When birds migrated to the Moon – The MIT Press Reader
Morton rejected Aristotle’s widely accepted hibernation theory, and pointed out a major flaw in the theory that the birds simply migrated to another place on Earth: No one in Europe knew where they went. They literally disappeared. He argued that returning birds, like woodcocks, appeared to drop suddenly from the sky over ships at sea.
Their round trip to the moon took one month each way, taking the distance to the moon and the length of their absence into account. There was no atmospheric resistance to impede their flight (so he had taken on board that much of Pascal’s conclusions) and the journey between the worlds was aided by lack of gravity. They slept for much of it, living off their body fat. It was all logical enough, in its own way.
You must read that article for its charming account of Domingo Gonsales flying to the Moon on his swan engine.

It’s a good job he didn’t try that trip a few hundred years earlier.
In 1110, the Moon vanished from the sky.
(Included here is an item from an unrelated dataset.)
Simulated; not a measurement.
{"formula": "BiInSn2Te4", "space_group": "I-4m2", "property": "relaxed structure and formation energy", "method": {"name": "r²SCAN+rVV10", "program": "dft"}, "notes": ["A learned potential took the relaxation's first steps, and DFT finished it. No distortion of lower symmetry was looked for, except any that an order of spins or orbitals brings, so the crystal may be unstable against one.", "The values with spin–orbit coupling rest on a further run, with no atom moved. All the others leave it out.", "The hull is built from a list of measured and predicted phases of these elements, in the same method. Most of those were relaxed by a learned potential and then loosely by DFT, which in a few left the potential's cell as it was.", "Without spin–orbit coupling, which lowers free atoms of Tl, Pb, Bi and Po, the cohesive energy is too high.", "The states at the Fermi level are averaged over about 0.1 eV.", "A label such as Sn1 counts that element's sites, in the structure's order.", "Our list of phases has no other structure of this formula, so none was compared."], "values": {"formation_energy_eV_per_atom": -0.262, "energy_above_hull_meV_per_atom": 48, "cohesive_energy_eV_per_atom": 3.03, "band_gap_eV": 0.0, "states_at_fermi_level_per_eV_per_atom": 0.21, "unenhanced_sommerfeld_coefficient_mJ_per_K2_per_mol_of_atoms": 0.49, "density_g_per_cm3": 7.0, "volume_Å3_per_atom": 31.77, "magnetic_order": "none", "formation_energy_with_spin_orbit_eV_per_atom": -0.266, "band_gap_with_spin_orbit_eV": 0.0, "states_at_fermi_level_with_spin_orbit_per_eV_per_atom": 0.07, "dimensions_of_bonding": 3, "is_polar": false, "nearest_neighbours_Å": {"Sn–Te": 3.15, "Bi–Te": 3.16, "In–Te": 3.17}, "neighbours": {"Bi": "6 Te (2 at 3.16 and 4 at 3.17 Å) [BiTe₆ octahedron]", "In": "6 Te at 3.17 Å [InTe₆ octahedron]", "Sn1": "6 Te (2 at 3.16 and 4 at 3.17 Å) [SnTe₆ octahedron]", "Sn2": "6 Te (2 at 3.15 and 4 at 3.17 Å) [SnTe₆ octahedron]", "Te1": "1 Bi at 3.16 Å, 3 Sn (1 at 3.16 and 2 at 3.17 Å) and 2 In at 3.17 Å", "Te2": "3 Sn (1 at 3.15 and 2 at 3.17 Å), 1 In at 3.17 Å and 2 Bi at 3.17 Å"}, "lowest_mixture_of_other_formulas": [{"formula": "SnTe", "space_group": "Fm-3m", "share_of_atoms": 0.417, "formation_energy_eV_per_atom": -0.283, "structure_is_from": "the Materials Project"}, {"formula": "Bi2SnTe4", "space_group": "R-3m", "share_of_atoms": 0.292, "formation_energy_eV_per_atom": -0.279, "structure_is_from": "the Materials Project"}, {"formula": "InTe", "space_group": "R3m", "share_of_atoms": 0.167, "formation_energy_eV_per_atom": -0.439, "structure_is_by_analogy": true}, {"formula": "BiInTe", "space_group": "Pnma", "share_of_atoms": 0.125, "formation_energy_eV_per_atom": -0.305, "structure_is_from": "OQMD"}], "energy_above_that_mixture_meV_per_atom": 48}, "structure": {"cell": {"a": 6.342, "c": 12.64}, "sites": [["Bi", "2a", 0, 0, 0], ["In", "2c", 0, 0.5, 0.25], ["Sn", "2b", 0, 0, 0.5], ["Sn", "2d", 0, 0.5, 0.75], ["Te", "4e", 0, 0, 0.2499], ["Te", "4f", 0, 0.5, 0.5009]], "relaxed_in": "r²SCAN+rVV10", "before_relaxation": {"source": "a calculated one from the Alexandria database", "space_group": "I-4m2", "cell": {"a": 6.418, "c": 12.787}, "sites": [["Bi", "2a", 0, 0, 0], ["In", "2c", 0, 0.5, 0.25], ["Sn", "2b", 0, 0, 0.5], ["Sn", "2d", 0, 0.5, 0.75], ["Te", "4e", 0, 0, 0.2487], ["Te", "4f", 0, 0.5, 0.5018]]}}, "notes_on_the_results": {"notes": ["Through its 6 Te, Bi shares edges with 4 In and 8 Sn, and corners with 4 Bi (Bi–Te–Bi 180°) and 2 Sn. Through its 6 Te, In shares edges with 4 Bi and 8 Sn, and corners with 4 In (In–Te–In 180°) and 2 Sn. Through its 6 Te, Sn1 shares edges with 4 Bi, 4 In and 4 Sn, and corners with 2 Bi and 4 Sn (Sn–Te–Sn 180°). Through its 6 Te, Sn2 shares edges with 4 Bi, 4 In and 4 Sn, and corners with 2 In and 4 Sn (Sn–Te–Sn 180°).", "The formation energy is relative to rhombohedral Bi, fcc In, grey Sn and trigonal Te.", "No lower state came from starting with parallel or opposed spins.", "It has no gap, as the valence and conduction bands overlap, by at least 0.43 eV.", "With spin–orbit coupling it has no gap, as the valence and conduction bands touch. Without it there is none, as they overlap by at least 0.43 eV."], "on_the_method": {"known_error": "On compounds with a large volume per atom in our tests, it missed measured formation enthalpies by 0.06 eV per atom and volumes by 1.7% on average. Its competing phases and elements may have used any of our builds. Put on one zero, their energies agreed within 0.13 meV per atom in nine of ten, but about one magnetic run in fifty ended in another state."}}, "run_times": {"relaxation_and_ground_state": ["The learned potential PET-MAD, first guess at the structure, which DFT may not use (8 atoms): 13 s on 4 vCPUs (AMD EPYC).", "r²SCAN+rVV10 single point, 6 runs (8 atoms): from 8 s (128 k-points, light settings) to 24 s (32 k-points, spin-polarised) on 4 vCPUs (AMD EPYC), summing to 94 s.", "r²SCAN+rVV10 single point, 2 runs (16 atoms, 64 k-points, spin-polarised, light settings): 13 s each on 16 vCPUs (AMD EPYC).", "r²SCAN+rVV10 relaxation (8 atoms, 147 k-points, 5 steps): 11 s on 16 vCPUs (AMD EPYC).", "r²SCAN+rVV10 single point with band energies, 3 runs (8 atoms, 200 k-points): from 11 s (bands at 51 k-points) to 22 s (bands at 280 k-points) on 16 vCPUs (AMD EPYC), summing to 47 s.", "r²SCAN+rVV10 single point with band energies (8 atoms, 200 k-points, bands at 35 k-points): 24 s on 4 vCPUs (AMD EPYC).", "r²SCAN+rVV10 single point with density of states (8 atoms, 75 k-points, 600-point k-mesh for the density of states): 37 s on 4 vCPUs (AMD EPYC).", "r²SCAN+rVV10+SOC single point with density of states (8 atoms, 75 k-points, 600-point k-mesh for the density of states): 63 s on 16 vCPUs (AMD EPYC).", "r²SCAN+rVV10+SOC single point with band energies (8 atoms, 75 k-points, bands at 12 k-points): 12 s on 16 vCPUs (AMD EPYC).", "Together these used 54 vCPU-minutes."]}}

We may finally know why – Science Alert
“On the fifth night in the month of May appeared the Moon shining bright in the evening, and afterwards by little and little its light diminished, so that, as soon as night came, it was so completely extinguished withal, that neither light, nor orb, nor anything at all of it was seen,” an observer wrote in the Peterborough Chronicle.
It was bright enough a week ago, spookily peering through the clouds, though this shot using my binoculars doesn’t do it justice.
Perhaps I need to take some pointers from the experts.
Taking good photos in bad light – Photography Life
When the sky is gray or the sun is directly overhead, it can be tough to find inspiration for high-quality photography. My hope with this article is to share some tips that have worked for me when I photograph in bad lighting conditions – something which every photographer experiences at some point.